I just watched a fantastic interview you did with Living the Classical Life. One of the parts that stood out to me was when you were discussing art’s place in a world with so many “real” problems, problems that make the concern a singer might feel over the mispronunciation of a vowel seem petty. I’ve often wondered if “high” art is merely an unnecessary luxury bankrolled by the rich and those desiring to project an image of sophistication. Could the funding of rich donors that pours into major opera houses go to causes that more directly and assuredly improve people’s daily lives around the world?

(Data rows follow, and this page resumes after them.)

In the lab, Pt (Fm-3m) shows a bulk modulus of 277 GPa (fcc). DFT (PBEsol) gives Pt (space group Fm-3m) a bulk modulus of 288 GPa.
DFT (PBEsol) predicts that antiperovskite Sc3InC (space group Pm-3m) (remark: without LO-TO splitting) has a highest phonon wavenumber at q = 0 (without LO–TO splitting) of 451 cm^-1.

Simulation summary

cubic Cs<sub>3</sub>BiBr<sub>6</sub> (Fm-3m, #225)
functional: PBEsol
average volume per atom: 46.5 A^3/atom

rhombohedral ordered Ga<sub>0.2</sub>Al<sub>0.8</sub>P<sub>0.4</sub>As<sub>0.6</sub> (R3m, #160)
functional: SevenNet-l3i5 (machine-learned potential)
lowest ω<sub>opt</sub>(Γ) (< 0 if imaginary): 48.75 cm-1

orthorhombic SrPd<sub>5</sub>Ge<sub>2</sub> (Immm, #71), under biaxial strain of +1.2% in the (001) plane
functional: PET-OMat-S (machine-learned potential)
average volume per atom: 18.6 A^3/atom

MgB2GeO6 (R-3)
functional: r2SCAN+rVV10
optical transition energy (median): 12.84 eV

FeCo5Ge3 (P63/mcm)
functional: PBEsol+DMFT
maximum PM-phase persistent d-shell moment: 2.276 Bohr magnetons
instantaneous d-shell moment (maximum over sites): 2.543 Bohr magnetons
quasiparticle mass enhancement 1/Z: 2.000

monoclinic ordered Ge<sub>0.125</sub>Si<sub>0.875</sub> (Cm, #8)
functional: LDA
harmonic mean of the directional hole effective masses: 0.198 m_0

hexagonal BaSn<sub>2</sub> (P6/mmm, #191)
functional: r²SCAN
theoretical density: 5.754 g cm⁻³
mean nearest-neighbour (NN) spacing: 3.211 Å
a: 5.045 Å
lattice constant c: 4.906 Å
mean distance d<sub>avg</sub> of the 3 nearest atoms from the Sn site: 2.913 Å

LiLaSe2 (R-3m)
functional: MACE-MPA-0+D3(BJ) (machine-learned potential)
elastic stiffness constant C<sub>44</sub>: 18.89 GPa
Poisson's ratio ν<sub>H</sub> in the Hill approximation: 0.285
v<sub>L</sub> (polycrystal): 3.727 km s⁻¹
aggregate shear-wave velocity V<sub>S</sub>: 2.045 km s⁻¹
θ<sub>D</sub> from elastic constants: 232.7 K

tetragonal TiRu<sub>2</sub>Ni (I-4m2, #119)
functional: SevenNet-0 (machine-learned potential)
average volume per atom: 13.5 A^3/atom

tetragonal Pb<sub>4</sub>Ga<sub>4</sub>GeS<sub>12</sub> (P-42<sub>1</sub>c, #114), under biaxial strain of +1.2% in the (001) plane
functional: GW (G0W0@PBE)
calculated E<sub>gap</sub>: 2.98 eV
measured: unstrained Pb4Ga4GeS12 (tetragonal, P-421c): band gap 2.35 eV (approximate)

cubic K<sub>2</sub>CaPbBr<sub>6</sub> (Fm-3m, #225)
functional: vdW-DF-cx
harmonic mean of the directional hole effective masses: 1.127 m_0

monoclinic BaBiO<sub>3</sub> (C2/m, #12), under biaxial strain of +3% in the (001) plane
functional: r²SCAN
a: 10.97 Å
unit cell dimension b: 6.342 Å
lattice constant c: 6.176 Å
theoretical density: 7.624 g cm⁻³
mean nearest-neighbour (NN) spacing: 2.275 Å
shortest Ba–neighbor distance in the first coordination shell: 2.688 Å
measured: BaBiO3 (monoclinic distorted perovskite, C2/m): a = 6.182, b = 6.136, c = 8.663 Å (ceramic, 300 K, X-ray powder diffraction, on the paper's own axes); unstrained BaBiO3 (orthorhombic): density 7.88 g/cm³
DFT results

tetragonal Nb$_{5}$Ga$_{3}$ (I4/mcm) was studied in DFT-PBEsol, where its magnetic moment equals 0.00 μB per atom.
Within DFT-r2SCAN, tetragonal LiBe$_{2}$H$_{3}$(BH$_{4}$)$_{2}$ (I$\bar{4}$) is found to have a magnetic moment of 0.00 μB per atom.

Simulation summary

Q: What does r²SCAN give for CdHg3Zn2Te6 (space group P3m1)?
A: The volume is 33.2 Å³ per atom.

Task: estimate the rSCAN result for HfV3Si8 (space group Amm2) (-1.5% uniaxial deformation along [001]).
Answer: density of states within about 0.4 eV of the Fermi level 0.480 states/eV per atom

Task: estimate the GGA-PBEsol result for LaHO2 (space group P21/m) (-4.5% (001) biaxial strain).
Answer: hole mass (harmonic mean over directions) 3.171 m_e, energy relative to the unstrained cell 27.78 meV/atom and mean in-plane stress, positive in tension -7.697 GPa

Q: What does GGA-PBE give for LiAu2 (space group P-3m1)?
A: The formation energy is -0.34 eV per atom.

Task: estimate the SevenNet-l3i5 (machine-learned potential) result for AlBN2 (space group C2/m) (remark: doubtful: it includes the strain energy of another functional's geometry).
Answer: formation energy -0.84 eV per atom

Task: estimate the GGA-PBE result for TiTa (space group Cmmm) (remark: doubtful: it includes the strain energy of another functional's geometry).
Answer: formation energy 0.08 eV per atom

Task: estimate the PET-OMat-S+D3(BJ) (machine-learned potential) result for Bi2Sb2Se3Te3 (space group Cm).
Answer: lowest optical phonon at the zone centre (negative if imaginary) 26.24 cm⁻¹

Task: estimate the PET-OMat-S (machine-learned potential) result for W2MoReS8 (space group Pmm2) (remark: doubtful: it includes the strain energy of another functional's geometry).
Answer: formation energy -0.72 eV per atom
Calculations on a neutral Ta-on-Ti antisite in TiTaSi4 (F222) (36-atom cell, from the pure elements) with GGA-PBE yield a formation enthalpy of 0.5 eV.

crystal, symmetry, system, method, result
Mg2GaAl3O8, "Cm, No. 8", +2.4% axial strain along [010] at fixed cross-section, DFT (PBEsol), mean NN distance 1.916 Å; minimum distance from O to its nearest neighbors 1.776 Å; longest center-to-vertex distance in the O coordination polyhedron 2.061 Å
BaSrTi2Se6, "P4/mmm, No. 123", -, SevenNet-l3i5 (machine-learned potential), lowest q = 0 optical phonon frequency ν_opt (minus sign if imaginary) -85.01 1/cm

DFT results

compound	space group	method	net spin moment [μB per atom]
Ba5SrAg2	Immm	DFT (r2SCAN)	0.0
rhombohedral Sc2MnAl3 intermetallic	R-3m	DFT (r2SCAN)	0.0
monoclinic gadolinium yttrium ruthenium silicide GdYRu2Si4	Pm	DFT (r2SCAN)	0.9
triclinic silver palladium gallium fluoride Ag2PdGaF6	P-1	DFT (r2SCAN)	0.0
CoPd12Zn3	P4/mmm	DFT (r2SCAN)	0.2
cubic YScCoRu intermetallic	F-43m	DFT (r2SCAN)	0.0
monoclinic Cu3(PO4)2·H2O	C2/c	DFT (r2SCAN)	0.0
monoclinic Sc8IrSn2 intermetallic	C2/m	DFT (r2SCAN)	0.0
monoclinic strontium cerium sulfide SrCe4S8	C2/m	r2SCAN+rVV10	0.0
triclinic YZrMn17 intermetallic	P1	DFT (r2SCAN)	0.0
RbNaPuCl6	P-31c	r2SCAN+U	0.4
tetragonal strontium manganese platinum antimonide Sr2MnPt4Sb3	P-4m2	DFT (r2SCAN)	0.0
First-principles data

With HSE06 hybrid DFT, we obtain for Ca2MoO4 (Pbca) a calculated least direct gap of 1.82 eV.
With r2SCAN+rVV10, we obtain for monoclinic Y4SnSbTe2 (P2/m) a colour CIELAB (L*) of 66, a colour CIELAB (a*) of -1, a colour CIELAB (b*) of 2 and a colour CIELAB (C*) of 3.
Calculations on YPt6Cu6 (Immm) with r2SCAN meta-GGA yield a colour CIELAB (L*) of 82, a colour CIELAB (a*) of 0.00, a colour CIELAB (b*) of 3 and a colour CIELAB (C*) of 3.
With r2SCAN meta-GGA, we obtain for rhombohedral LiSn2SeS3 (R-3m) an electrons per atom (filled shells, Sn 5s) of 1.4, a band centre from the Fermi level (filled shells, Sn 5s) of -7.97 eV, an electrons per atom (filled shells, Sn 5p) of 1.9, an electrons per atom (filled shells, Se 4p) of 4.6, a band centre from the Fermi level (filled shells, Se 4p) of -3.47 eV and an electrons per atom (filled shells, S 3p) of 4.7.
Calculations on Ta6FeRu (I4/mmm) with r2SCAN meta-GGA yield a volume of 16.6 Å³ per atom.
Calculations on orthorhombic potassium cerium zinc telluride (KCeZnTe3) (Cmcm) with HSE06 hybrid DFT yield a calculated band gap of 2.25 eV.
With r2SCAN meta-GGA, we obtain for tetragonal RhPd2In4 intermetallic (I4/mmm) an absorption of a small sphere in water (400 to 700 nm) of 22 μm²/μm³ and an absorption of a small sphere in water (700 to 1350 nm) of 8.1 μm²/μm³.
Calculations on orthorhombic Sc3Au2Zn9 intermetallic (Immm) with r2SCAN meta-GGA yield a calculated band gap with spin-orbit coupling of 0.00 eV.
Within r2SCAN with semicore states, a Zn atom (bonded to 4 O at 1.92 to 2.01 Å) in amorphous In-Ga-Zn oxide (In:Ga:Zn = 5:1:6) (defect-free, quenched sample 3) (remark: such values missed their lab check; a learned potential made the glass) is found to have a quadrupole coupling C_Q of ⁶⁷Zn of 17.1 MHz.

Si-site Al in sinoite (Si2N2O) (charge 0, spin 1/2, about C1 symmetry, nucleus: N with 2 Si at 1.76 Å and 1 Al at 1.93 Å, with the most spin) was studied in r2SCAN on HSE06 geometries, where its quadrupole coupling eQVzz/h of ¹⁴N equals 3.73 MHz and its net spin on the atom (in its Voronoi cell) equals 0.663 electrons.

Within optB88-vdW//rev-vdW-DF2, CH3CHCH2_ads → CH3CHCH_ads + H_ads on aluminum-terminated theta-phase CuAl2(001) (remark: the same calculation in rev-vdW-DF2 missed its lab check) is found to have an activation barrier from the adsorbed reactant of 1.40 eV and an energy of the transition state relative to the gas-phase reactant of 0.25 eV.

Within RPBE, Ta solute at the Σ3 (112)[1-10] STGB in fcc Cu (1 solute atom per 0.63 nm²) (remark: the same calculation in r2SCAN missed its lab check) is found to have a segregation energy from a substitutional site in bulk Cu (negative if bound) (most stable site) of -0.23 eV.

According to DFT (PBEsol), orthorhombic W2Ru5Co (Amm2) (remark: without LO-TO splitting) has a top optical phonon of 262 cm-1. At the hybrid DFT (HSE06) level, orthorhombic TiV2Ga3 (Cmmm) (remark: without LO-TO splitting) shows a top optical phonon of 323 cm-1. According to PET-MAD-S 1.6 (machine-learned potential), Nb6GaBi (Pm-3) (remark: without LO-TO splitting) has a top optical phonon of 221 cm-1. At the PET-OMAD-S (machine-learned potential) level, tetragonal Ti2RuRh5 (I4/mmm) (remark: without LO-TO splitting) shows a top optical phonon of 267 cm-1. At the vdW-DF2 level, monoclinic ordered In0.5Ga0.5Cl3 (C2) (remark: without LO-TO splitting) shows a top optical phonon of 267 cm-1. At the MACE-MPA-0 (machine-learned potential) level, monoclinic TiMoPd4 (C2/m) (remark: without LO-TO splitting) shows a top optical phonon of 191 cm-1. At the PET-OMat-S (machine-learned potential) level, Y3Pd3CdIn2 (Amm2) (remark: without LO-TO splitting) shows a top optical phonon of 163 cm-1. At the SevenNet-0 (machine-learned potential) level, orthorhombic FeMn2Si2 (Immm) (remark: doubtful: it relaxed to a cell whose proportions differ from the given one's by over 8%; without LO-TO splitting) shows a top optical phonon of 502 cm-1. According to PET-OMAD-S (machine-learned potential), tetragonal ordered Ge0.875Si0.125 (P-4m2) (remark: without LO-TO splitting) has a top optical phonon of 381 cm-1. According to PET-OMat-S (machine-learned potential), Ni2RhAl4 (R-3m) (remark: without LO-TO splitting) has a top optical phonon of 359 cm-1. According to rigid-ion Morse (force field), trigonal ZrGe2O6 (P-31m) (remark: without LO-TO splitting) has a top optical phonon of 913 cm-1. At the DFT (LDA) level, rhombohedral InSbSe2 (R-3m) (remark: without LO-TO splitting) shows a top optical phonon of 153 cm-1.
Calculated properties

Calculations on scheelite-type holmium chromate with DFT-HSE06 (remark: 4f levels left out) yield a computed least direct gap of 2.63 eV. With DFT-r2SCAN, we obtain for Sc6BiO12 [R-3, #148] a formation energy of -3.15 eV per atom. With DFT-r2SCAN, we obtain for RuCuSrO6 [C2, #5] an elastic constant (C11) of 163 GPa, an elastic constant (C12) of 74.8 GPa, an elastic constant (C13) of 60.8 GPa, an elastic constant (C22) of 171 GPa, an elastic constant (C23) of 52.3 GPa and an elastic constant (C33) of 98.8 GPa. Calculations on MnCu2BaBr8 [C2/m, #12] with DFT-HSE06 yield a sizes of the largest moments within atomic spheres (Mn) of 4.45 μB and a sizes of the largest moments within atomic spheres (Cu) of 0.58 μB. With DFT-r2SCAN, we obtain for BiAu4Sb3 [Pm-3m, #221] a mean Bader charge (Au) of -0.57 e, a mean Bader charge (Bi) of 0.67 e and a mean Bader charge (Sb) of 0.53 e. Calculations on Pt2Pd6Mo [C2/m, #12] with DFT-r2SCAN yield an interband ε2 (0.5 eV) of 133, an interband ε2 (0.75 eV) of 97, an interband ε2 (1 eV) of 80, an interband ε2 (1.25 eV) of 68, an interband ε2 (1.5 eV) of 60 and an interband ε2 (2 eV) of 37. With DFT-r2SCAN, we obtain for Zr3BBi [Cmcm, #63] a mean Bader basin volume (Zr) of 16.9 Å³, a mean Bader basin volume (B) of 18.1 Å³ and a mean Bader basin volume (Bi) of 32.6 Å³. Calculations on Ga7AgLa2 [P4mm, #99] with DFT-r2SCAN yield an interband ε2 (0.5 eV) of 74, an interband ε2 (0.75 eV) of 60, an interband ε2 (1 eV) of 54, an interband ε2 (1.25 eV) of 38, an interband ε2 (1.5 eV) of 33 and an interband ε2 (2 eV) of 26.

First-principles data

With LAK on r2SCAN geometries, we obtain for an H on metal at interstitial H (charge -1) in amorphous In-Ga-Zn oxide (In:Ga:Zn = 2:1:1) (remark: such values missed their lab check, which had only other elements; a learned potential made the glass; some sites include a lasting rearrangement of the glass; most sites probably have a lower form) an arithmetic mean of the ²H C_Q magnitudes at 27 sites of 0.062 MHz, a minimum magnitude of the ²H quadrupolar coupling constant C_Q over 27 sites of 0.032 MHz, a highest absolute value of C_Q(²H) across 27 sites of 0.087 MHz, a 1σ width of the distribution of ²H quadrupolar coupling (C_Q) magnitudes over 27 sites of 0.016 MHz, a size of the quadrupole coupling C_Q of ²H (mean over the 3 sites where it's bonded to 1 In) of 0.058 MHz and a size of the quadrupole coupling C_Q of ²H (mean over the 5 sites where it's bonded to 2 In) of 0.064 MHz. Calculations on a hydroxyl's H at interstitial H (charge -1; with two electrons trapped on metals) in amorphous InGaZnO4 of low density (5.53 g/cm³) with LAK on r2SCAN geometries (remark: such values missed their lab check, which had only other elements; a learned potential made the glass; some sites may ionize in a larger cell; some sites aren't minima in HSE06; most sites include a lasting rearrangement of the glass; most sites are probably less stable than at charge +1) yield an arithmetic mean of the ²H C_Q magnitudes at 32 sites of 0.247 MHz, a minimum magnitude of the ²H quadrupolar coupling constant C_Q over 32 sites of 0.145 MHz, a highest absolute value of C_Q(²H) across 32 sites of 0.309 MHz, a 1σ width of the distribution of ²H quadrupolar coupling (C_Q) magnitudes over 32 sites of 0.046 MHz, a ²H nuclear quadrupole coupling constant C_Q for H on O coordinated to 1 Ga and 1 Zn (mean absolute value, 5 sites) of 0.267 MHz and a size of the quadrupole coupling C_Q of ²H (mean over the 3 sites where its O is bonded to 2 In) of 0.266 MHz. Calculations on a hydroxyl's H at interstitial H (charge +1) in amorphous In-Ga-Zn-O (In:Ga:Zn = 3:2:1) with r2SCAN (remark: such values missed their lab check, which had only other elements; a learned potential made the glass; some sites include a lasting rearrangement of the glass) yield an arithmetic mean of the ²H C_Q magnitudes at 8 sites of 0.240 MHz, a minimum magnitude of the ²H quadrupolar coupling constant C_Q over 8 sites of 0.152 MHz, a highest absolute value of C_Q(²H) across 8 sites of 0.283 MHz and a 1σ width of the distribution of ²H quadrupolar coupling (C_Q) magnitudes over 8 sites of 0.039 MHz. With HSE06 on r2SCAN geometries, we obtain for a hydroxyl's H at interstitial H (charge +1) in amorphous In-Ga mixed oxide with a molar In-to-Ga ratio of 1:1 (remark: such values missed their lab check, which had only other elements; a learned potential made the glass; some sites include a lasting rearrangement of the glass) an arithmetic mean of the ²H C_Q magnitudes at 16 sites of 0.226 MHz, a minimum magnitude of the ²H quadrupolar coupling constant C_Q over 16 sites of 0.122 MHz, a highest absolute value of C_Q(²H) across 16 sites of 0.291 MHz, a 1σ width of the distribution of ²H quadrupolar coupling (C_Q) magnitudes over 16 sites of 0.047 MHz, a size of the quadrupole coupling C_Q of ²H (mean over the 3 sites where its O is bonded to 2 In) of 0.242 MHz and a ²H nuclear quadrupole coupling constant C_Q for H on O coordinated to 2 In and 1 Ga (mean absolute value, 5 sites) of 0.240 MHz.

First-principles data

Task: estimate the DFT-PBEsol result for a (101) slab of IrCoGe4 (iridium cobalt germanide) (P4/mmm) (thickness t = 13.3 Å).
Answer: density of states within about 0.2 eV of the Fermi level 0.479 states/eV per atom

Task: estimate the hybrid DFT (HSE06) result for the (11-20) surface of Ag2GaAl4 (R-3m) (4.5 Å film).
Answer: density of states within about 0.2 eV of the Fermi level 0.294 states/eV per atom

Simulation summary

Compound & Space group & Case & Theory & Result & measured \\
\hline
LaNiBC(001) slab & #129 & - & RPBE & adsorption energy of H by RPBE -0.28 eV & - \\
LaMo3B3 & Pm-3n & - & r²SCAN & magnetic moment 0.0 μB per atom & - \\
Ce$_{2}$In & #194 & - & r2SCAN+rVV10 & largest atomic moment 1.38 μB & - \\
InGeSbO6 & P312 & - & r²SCAN & volume 11 Å³ per atom & - \\
CaPaRu$_{2}$(311) slab & #225 & another cut of the same face & r²SCAN & surface energy 1.0 J/m² & - \\
carbon-substituted h-BN (B sites (-2,0), (0,0) and N sites (-1,-1), (0,-1)) & - & - & r2SCAN Berry phase and orbital centroids & Stark dipole 21.0 D & - \\
Cu$_{3}$MgScSe$_{4}$ & #215 & - & r²SCAN & electronic permittivity by r2SCAN 6.70 & - \\
Np$_{2}$NiB$_{2}$N$_{2}$ & #115 & - & r²SCAN & formation energy -0.9 eV per atom & - \\
YBiO$_{2}$Br$_{2}$ & #11 & - & PBEsol & magnetic moment 0.0 μB per atom & - \\
rock salt BaSe & - & - & r²SCAN & formation energy -2.4 eV per atom & formation enthalpy = -89 kcal/mol, or -1.93 eV/atom (298.15 K) \\
H–Si(NH)–O–Si–CN surface dimer (ε = +0.5%) & - & - & VASP (PBE, initial state) & N 1s shift -0.31 eV; Si 2p shift of the left atom 0.11 eV & - \\
Ge$_{3}$S$_{4}$F$_{4}$ & #81 & - & r2SCAN+rVV10 & calculated band gap 3.1 eV & - \\
Cu$_{3}$Re/Os(0001) under −1.5% strain at 25 °C and 10000 Pa & - & - & VASP (RPBE) & lowest exchange energy with the second layer -0.38 eV; barrier of O + H 1.40 eV; barrier of OH + H 1.32 eV; log10 of the cleaning time in seconds 9.72 & - \\
negatively charged NV defect in cubic SiC with germanium in the cap position, a strain of (+1%, +1%, 0%) and isotopic abundances of 1.8% carbon-13 and 1.6% silicon-29 & - & - & r2SCAN hyperfine tensors in a cluster-correlation expansion & Ramsey time T2* 0.998 µs; Hahn-echo time T2 1.85 ms & - \\
B$_{2}$AsP & #160 & - & r2SCAN+rVV10 & formation energy -0.3 eV per atom & - \\
Tb$_{2}$ThNi$_{2}$ & #12 & - & r²SCAN & density 9.50 g/cm³; energy above competing phases 11 meV/atom; states at Fermi level 0.74 per eV per atom & - \\
Ni3B12S8 & R-3m & - & r²SCAN & shear modulus 68 GPa; Young's modulus 172 GPa & - \\
GaAs: GaAs with 2 N and 1 O added, and 1 As removed, in charge state +1, structure e61f5b & - & - & r²SCAN & energy from the start -0.56 eV & - \\
BiCd2O2(PO4) & Pna21 & - & r²SCAN & density 6.67 g/cm³; energy above competing phases -19 meV/atom; cohesive energy 4.29 eV/atom & - \\
YHS & #198 & - & r2SCAN+D4 & volume 18 Å³ per atom & - \\
AgZn$_{2}$InTe$_{4}$ & #121 & hydrogen in an interstitial position & r2SCAN, against HSE06's band edges & defect's donor level, below the conduction-band bottom 0.52 eV; defect's acceptor level, above the valence-band top 0.95 eV; defect's deepest level, from the nearer band edge 0.52 eV & - \\
GaIn$_{3}$P$_{4}$ film of thickness 1.4 µm and doping density 2.2 × 10^16 cm^-3 & - & - & VASP (PBE) & breakdown voltage 48.7 V; log10 of the tunnelling current at breakdown 0.353 A/cm²; electrons' ionisation threshold 2.72 eV; electrons' drift velocity at breakdown 0.576 10⁷ cm/s; field at which holes ionise 10⁴ times per cm 0.387 MV/cm & - \\
Cr2N & P-31m & - & r²SCAN & volume 10 Å³ per atom & volume = 9.97 Å³/atom (diffraction) \\
InSbO$_{4}$ & #14 & - & G0W0@r2SCAN & calculated band gap by G0W0 3.27 eV & - \\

Task: estimate the PBE+D3(BJ) result for W₃MoSe₄Te₄ (Cm) ((100) plane strained biaxially by +0.8%).
Answer: longest distance from Mo to its first shell of neighbours 2.707 Å and strain normal to the (100) plane -0.342 %

Task: estimate the LDA result for ScInAlN₃ (I4mm) (remark: doubtful: it includes the strain energy of another functional's geometry).
Answer: formation energy -1.36 eV per atom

DFT-r2SCAN gives hexagonal Al2Rh3Ba in P6/mmm (in the unit cell of BaRh3Sn2) a directionally averaged bare plasma frequency of 4.721 eV, a free-carrier plasma energy in the ab plane of 3.186 eV, a c-axis Drude plasma frequency of 6.824 eV, a ρ_0λ averaged over transport directions of 14.49 10⁻¹⁶ Ω m², a ρ_0λ within the basal plane of 25.27 10⁻¹⁶ Ω m² and an out-of-plane (c-axis) ρλ product of 7.814 10⁻¹⁶ Ω m².
mBEEF predicts that ZnTe in F-43m (+6.75% shear strain between [001] and [110]) has a strain-induced change in total energy of 14.00 meV/atom and a shear stress of 2.295 GPa.
HSEsol gives monoclinic Ti4CO in P2/m a calculated band-gap energy of 0.00 eV.
vdW-DF3-opt1 gives orthorhombic Ga2InP2Sb in Imm2 an average volume per atom of 24.7 Å³ per atom.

the reaction Hf(NH2)Cl4* → HfCl4* + NH2* on Hf/N-terminated HfN(100); rev-vdW-DF2 (remark: the program warned about an electronic state); Hf-N distance in the transition state (breaking bond): 2.97 Å; magnitude of the transition state's imaginary frequency (rigid slab): 185 cm-1; net Bader charge on the adsorbate in the transition state: -1.33 e; zero-point correction to the forward barrier: -0.01 eV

DFT results

| crystal | space group | case | theory | work function [eV] |
|---|---|---|---|---|
| RhCo | R-3m | (11-20) surface, 5.2 Å film | PBE | 4.2 |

When the reaction MoCl4(g) → Mo(s) + 2 Cl2(g) is calculated with ωB97M-V with measured sublimation enthalpies (remark: this method missed its lab check), the enthalpy of reaction at 298 K is 3.29 eV. When the reaction Ru(PhEt)(chd)(g) + 14 HCOOH(g) → Ru(s) + 28 CO(g) + 23 H2(g) (PhEt: ethylbenzene, chd: 1,3-cyclohexadiene) is calculated with CCSD(T) with measured sublimation enthalpies, the enthalpy of reaction at 298 K is 20.18 eV.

Calculated properties

At the DFT (PBE) level, Pt2Si3 (P63/mmc) (+2% uniaxial strain along [1-100], other dimensions held) shows a mean distance to the nearest neighbour of 2.492 Å, a shortest distance from Pt to its first shell of neighbours of 2.448 Å and a longest distance from Pt to its first shell of neighbours of 2.741 Å.

According to DFT (PBEsol), W2MoTaN4 (P3m1) (-3.6% uniaxial strain along [1-100], other dimensions held) has a mean distance to the nearest neighbour of 2.128 Å, a shortest distance from Ta to its first shell of neighbours of 2.202 Å and a longest distance from Ta to its first shell of neighbours of 2.239 Å.

According to DFT (PBEsol), ordered Sn₀.₂₅Si₀.₂₅Ge₀.₅ (#156) (+1.5% (0001) biaxial strain) has a lattice constant a of 4.162 Å, a lattice constant c of 20.27 Å, a density of 4.785 g/cm³, a mean distance to the nearest neighbour of 2.491 Å, a shortest distance from Sn to its first shell of neighbours of 2.592 Å and a longest distance from Sn to its first shell of neighbours of 2.657 Å.

At the SevenNet-l3i5+D3(BJ) (machine-learned potential) level, AgLaOTe (#156) shows an elastic constant C44 of 5.98 GPa, a Poisson's ratio (Hill average) of 0.420, a longitudinal speed of sound in a polycrystal of 3.382 km/s, a transverse speed of sound in a polycrystal of 1.254 km/s and an elastic Debye temperature of 144.2 K.

At the DFT (PBE) level, Sn₂HfGeO₈ (#10) shows a formation energy of -2.08 eV/atom.

At the SevenNet-l3i5 (machine-learned potential) level, ordered InSb₀.₅P₀.₅ (#115) shows a lowest optical phonon at the zone centre (negative if imaginary) of 56.01 cm⁻¹.

At the PBE+D3(BJ) level, ordered Sn₀.₅Ge₀.₅S₀.₅Se₁.₅ (#6) shows a shortest distance from Ge to its first shell of neighbours of 2.473 Å and a longest distance from Ge to its first shell of neighbours of 2.613 Å.

According to r2SCAN meta-GGA, L10 FePt (P4/mmm) has a magnetic moment of 1.74 μB/atom. Experimentally, it has a net moment of 1.7 μB/atom.

According to DFT (PBE), sulfur (#152) has a shear modulus (Hill average) of 3.70 GPa, a Young's modulus (Hill average) of 9.26 GPa, an elastic constant C11 of 1.70 GPa, an elastic constant C12 of 0.60 GPa and an elastic constant C13 of 1.02 GPa. Experimentally, S (Fddd) has a Young's modulus of 19.5 GPa. Experimentally, S (amorphous, glassy) has a shear modulus of 2.1 GPa (273 K).

According to DFT (PBEsol), Co₇Mn (#123) (+2% (001) biaxial strain) has a density of states within about 0.2 eV of the Fermi level of 1.265 states/eV per atom, a spin polarisation near the Fermi level of -60.60 %, a largest spin moment on one atom of 2.848 μB, an energy relative to the unstrained cell of 3.996 meV/atom and a mean in-plane stress, positive in tension of 3.253 GPa.

At the DFT (PBE) level, CaCl2-type CaBr2 (Pnnm) (-1% uniaxial strain along [010]) shows an energy relative to the unstrained cell of 0.152 meV/atom and a uniaxial stress, positive in tension of -0.143 GPa.

At the PET-OMAD-S (machine-learned potential) level, Ta₅N₆ (#193) (+1% axial strain along [112̄0] at fixed cross-section) shows an energy relative to the unstrained cell of 1.642 meV/atom and a uniaxial stress, positive in tension of 4.828 GPa.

I think art is necessary. It gives our lives meaning, it provides beauty, which I think is healing, and it gives us insight into our experiences. In Europe, opera is considered so necessary that it is almost entirely government funded. When I work with underprivileged kids, I see how opera transforms them; when I make friends who have never been to the opera, I see the impact it can have on them. I don’t think the problem is the resources being invested in culture, but rather making sure that we give the widest possible audience points of access to this art form and find ways to engage a diverse and distant target viewership.

What do you think the key to keeping opera alive and vibrant in today’s world is?

Interdisciplinary collaboration, creative thinking, risks on the stage and off, new contexts, engaged performers, arts education in schools, and I could go on…

How would you complete this sentence? Opera at its best…

Gives you emotional epiphanies!

To finish, I’d like to ask a question I ask everyone: what is it about opera that touched your soul?

Direct, primal communication using the human voice taken to Olympic extremes.